An Anglo-Dutch Treat
12 June 2004
Director Michael Powell's World War II-drama is a clever reworking of his "The 49th Parallel" (1941), a story of six German sailors marooned in Canada after their submarine is destroyed; the movie chronicles their failed attempt to cross over into then-neutral America. This time, in "One of Our Aircraft...," the heroes are six members of a British RAF bombing crew. We watch as they take off for the Continent and sample their conversation. However, after dropping their bombs on a Stuttgart industrial plant, their Wellington aircraft suffers a direct hit from German flak. The crippled plane flies as far as Nazi-occupied Holland before the crew decide to bail. The rest of the film chronicles their efforts to return to England, assisted by various Dutch civilians.
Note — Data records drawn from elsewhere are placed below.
Surrogate-model predictions (not simulated directly):

1. Ag5Pd2Cu4 (C2/m): ML-r2SCAN volume 14.9 Å³ per atom
2. IrGa3 (Cmcm): ML-r2SCAN volume 16.1 Å³ per atom
3. Mg3Ni3MnO8 (C2/m): ML-r²SCAN+U volume 9.56 Å³ per atom
4. CsNaThUS6 (P212121): ML-HSE06+D3 volume 27.0 Å³ per atom
5. Zr3Sb2N2 (I-4m2): ML-r2SCAN volume 19.8 Å³ per atom
6. Co3Au3Ta2O16 (P1): ML-r²SCAN+U volume 12.2 Å³ per atom
7. AlSn15Te16Pd3Pt4 (P1): ML-r²SCAN+rVV10 volume 27.5 Å³ per atom
8. Sr3Mg2Ru (Cmmm): ML-r2SCAN volume 32.6 Å³ per atom
9. Ti2Ni9Ru (P4/mmm): ML-r2SCAN volume 11.4 Å³ per atom
10. Cs7KRb4Na24P12 (P21): ML-LAK volume 29.5 Å³ per atom
11. ZrSn8Si3S24 (P1): ML-r²SCAN+rVV10 volume 24.3 Å³ per atom
12. Fe6GaIn5 (Cmmm): ML-r2SCAN volume 16.1 Å³ per atom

"One of Our Aircraft Is Missing" is Powell's wartime love letter to the Netherlands. The film opens with a close-up of a document, signed by the Dutch government-in-exile, informing us of the names of Dutch citizens who were executed for insurrection against Germany's Occupation - e.g., helping downed Allied fliers return to England. This visual device, the close-up of official paperwork, is repeated throughout the film. At certain intervals between episodes, Powell fills the screen with other documents and bureaucratic red tape - mostly applications to the Nazis, requesting permits to attend churches and soccer matches or to visit relatives in other villages. Off-screen, we hear the disgruntled commentary of a German Commandant as he stamps his reluctant approval on each application. The purpose of this motif is clear: to establish to British audiences what life in England would be like if overrun by an enemy with "an orderly mind." Thus, the whole film is a wartime morale-booster.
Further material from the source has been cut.